There's "no one size fits all" template for ensuring an insurance programme meets every requirement for every business.

As a business owner or director you will need to work closely with those in your senior management team and a trusted professional adviser to tailor any risk management and insurance programmes to meet the needs of your business. But lets first go back a step.

In the previous two posts we spoke about why insurance and risk management matters, and that it often needs a rethink to set the right foundation for enabling growth. How do you go about making sure your plans meet your needs? Here's a simple three step system you can work through with your team to ensure its efficacy:

Step 1. Identification Phase - What do you need to protect?

Some risks will threaten the survival of your business whilst others, although undesirable, will have less impact. During this stage you should establish what assets - both tangible and intangible - you must ensure are protected.

Its important to:

  • Understand the business requirements - now and in the future
  • Consider assets beyond buildings and stock, such as key personnel, reputation and brand. Think through: the potential impact of a loss of data; your ability to relocate or replace plant and machinery; how robust your suppliers are; and the strength of your relationship with key customers
  • Review or create a risk register, which will inform your decision making and provide a checklist for the final programme
  • Consider talking to and or contracting a specialist risk management company.

Step 2. Evaluation Phase - What are the threats to your business?

Once you have established what you need to protect you can begin to consider what threatens these items.

Its important to:

  • Evaluate the risks. Identify the real risks and threats, which will go beyond the traditional fire, flood and theft.
  • Evaluate risk appetite. What risk can your business potentially manage and how would an impact here affect your strategy?
  • Consider risk mitigation. What are the available options?
  • What risks are to large and need to be transferred to an insurer?

Step 3. Control Phase - What are the potential solutions to the threats your business faces?
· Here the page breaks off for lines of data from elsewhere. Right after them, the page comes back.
Ge 11.91 1.861 14.139
Ge 0.086 2.129 14.129
Ge 8.076 2.133 14.136
Ge 0.088 5.868 14.132
Ge 8.12 5.909 14.112
Ge 11.898 6.027 14.069
Ge 3.919 6.132 14.127
Ge 3.92 9.873 14.127
Ge 11.897 9.975 14.068
Ge 0.086 10.13 14.133
Ge 8.113 10.095 14.113
Ge 0.086 13.869 14.129
Ge 8.079 13.871 14.131
Ge 3.91 14.13 14.128
Ge 11.907 14.142 14.136
Ge 8.978 0.003 14.919
Ge 3.015 4.004 14.915
Ge 10.95 3.954 14.942
Ge 0.984 7.999 14.918
Ge 3.015 11.999 14.918
Ge 10.95 12.049 14.939
Ge 0.986 15.999 14.913
Ge 8.653 8.001 15.3
Ge 11.155 8.002 15.329
Ge 3.376 0.001 15.741
Ge 0.622 3.997 15.746
Ge 8.567 4.024 15.738
Ge 3.376 8.002 15.739
Ge 0.622 12.002 15.746
Ge 8.569 11.982 15.733
Ge 11.37 0.001 15.75
H 11.742 8.003 16.752
H 6.574 7.845 17.165
P 7.952 7.846 17.526
H 7.973 9.255 17.731

A slab (Ge112H35P), relaxed in r2SCAN+rVV10 with the first 64 atoms held:
148
Lattice="16.001 0 0 0 16.001 0 0 0 25" pbc="T T F"
H 2 0.829 6
H 6 0.829 6
H 10.001 0.829 6
H 14.001 0.829 6
H 2 3.171 6
H 6 3.171 6
H 10.001 3.171 6
H 14.001 3.171 6
H 2 4.829 6
H 6 4.829 6
H 10.001 4.829 6
H 14.001 4.829 6
H 2 7.171 6
H 6 7.171 6
H 10.001 7.171 6
H 14.001 7.171 6
H 2 8.83 6
H 6 8.83 6
H 10.001 8.83 6
H 14.001 8.83 6
H 2 11.172 6
H 6 11.172 6
H 10.001 11.172 6
H 14.001 11.172 6
H 2 12.83 6
H 6 12.83 6
H 10.001 12.83 6
H 14.001 12.83 6
H 2 15.172 6
H 6 15.172 6
H 10.001 15.172 6
H 14.001 15.172 6
Ge 2 2 7
Ge 6 2 7
Ge 10.001 2 7
Ge 14.001 2 7
Ge 2 6 7
Ge 6 6 7
Ge 10.001 6 7
Ge 14.001 6 7
Ge 2 10.001 7
Ge 6 10.001 7
Ge 10.001 10.001 7
Ge 14.001 10.001 7
Ge 2 14.001 7
Ge 6 14.001 7
Ge 10.001 14.001 7
Ge 14.001 14.001 7
Ge 0 2 8.414
Ge 4 2 8.414
Ge 8.001 2 8.414
Ge 12.001 2 8.414
Ge 0 6 8.414
Ge 4 6 8.414
Ge 8.001 6 8.414
Ge 12.001 6 8.414
Ge 0 10.001 8.414
Ge 4 10.001 8.414
Ge 8.001 10.001 8.414
Ge 12.001 10.001 8.414
Ge 0 14.001 8.414
Ge 4 14.001 8.414
Ge 8.001 14.001 8.414
Ge 12.001 14.001 8.414
Ge 4.055 0.005 9.831
Ge 7.962 0.004 9.826
Ge 12.021 0.012 9.847
Ge 15.966 0.003 9.83
Ge 4.007 3.994 9.81
Ge 7.954 3.984 9.83
Ge 12.063 3.97 9.811
Ge 15.96 4.001 9.811
Ge 4.052 8.011 9.811
Ge 7.984 8.004 9.815
Ge 12.078 8.019 9.806
Ge 15.986 8.003 9.83
Ge 4.021 11.995 9.835
Ge 7.946 12.002 9.84
Ge 11.997 11.997 9.844
Ge 15.941 11.997 9.818
Ge 2.015 -0.001 11.144
Ge 1.977 4.004 11.147
Ge 10.025 3.959 11.116
Ge 2.034 8.003 11.147
Ge 10.045 8.058 11.089
Ge 1.967 11.998 11.144
Ge 9.973 0.017 11.187
Ge 9.959 11.938 11.201
Ge 13.997 0.013 11.343
Ge 5.962 3.993 11.297
Ge 14.012 4.018 11.317
Ge 6.012 8.038 11.298
Ge 14.025 8.01 11.332
Ge 13.977 11.983 11.319
Ge 6.023 0.008 11.352
Ge 5.982 11.979 11.352
Ge 10.157 6.009 12.322
Ge 1.987 1.999 12.529
Ge 2.024 6.003 12.541
Ge 1.99 10.002 12.541
Ge 1.992 14 12.532
Ge 9.977 14.003 12.537
Ge 9.943 9.947 12.614
Ge 9.914 1.977 12.673
Ge 5.973 6.013 12.687
Ge 5.978 2.034 12.813
Ge 14.008 2.029 12.792
Ge 14.009 6.01 12.783
Ge 6.04 9.984 12.846
Ge 13.972 10 12.808
Ge 5.98 13.993 12.795
Ge 14.019 13.989 12.767
Ge 8.196 6.054 13.667
Ge 11.893 5.935 14.048
Ge 3.886 1.883 14.125
Ge 0.086 2.15 14.135
Ge 0.097 5.884 14.116
Ge 3.95 6.141 14.137
Ge 3.915 9.872 14.123
Ge 11.858 10.008 14.12
Ge 0.071 10.134 14.134
Ge 8.064 13.823 14.127
Ge 0.084 13.868 14.131
Ge 11.922 13.904 14.072
Ge 3.897 14.129 14.129
Ge 11.936 2.257 14.156
Ge 7.971 2.288 14.318
Ge 8.099 10.038 14.275
Ge 0.97 0.007 14.908
Ge 8.748 0.038 14.913
Ge 11.227 0.076 14.923
Ge 3.018 4.022 14.917
Ge 0.991 8.01 14.917
Ge 3.008 11.994 14.919
Ge 8.741 7.766 15.306
Ge 11.242 7.941 15.29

This phase is about ensuring that you have coverage and mitigation for risks, without gaps or overlaps. Often this final step will need the most assistance from a broker/adviser to understand what is available and what gaps that product may leave behind. (Remember these policies are often large and complex and the right advice will save you in the long run)

Its important to:

  • Consider both insurance and non-insurance solutions
  • Assess the credentials of your professional partners
  • Know your risk mitigation programme
  • Own relationships with your adviser, insurers and other partners. (Remember your all part of team)
  • Take a proactive approach to claims. Notify your adviser, mitigate further loss and manage the process and timeline.

As the previous post about rethinking your needs mentions insurance is often one of the largest commercial contracts you may enter into and there's some common barriers to getting it right. Insurance is about protecting a companys balance sheet by transferring risk to a secure partner, to do this you need a robust and fit for purpose programme that meets the real world needs. One of the common limitations is the perception of its worth: Remember Think Value - Not Cost.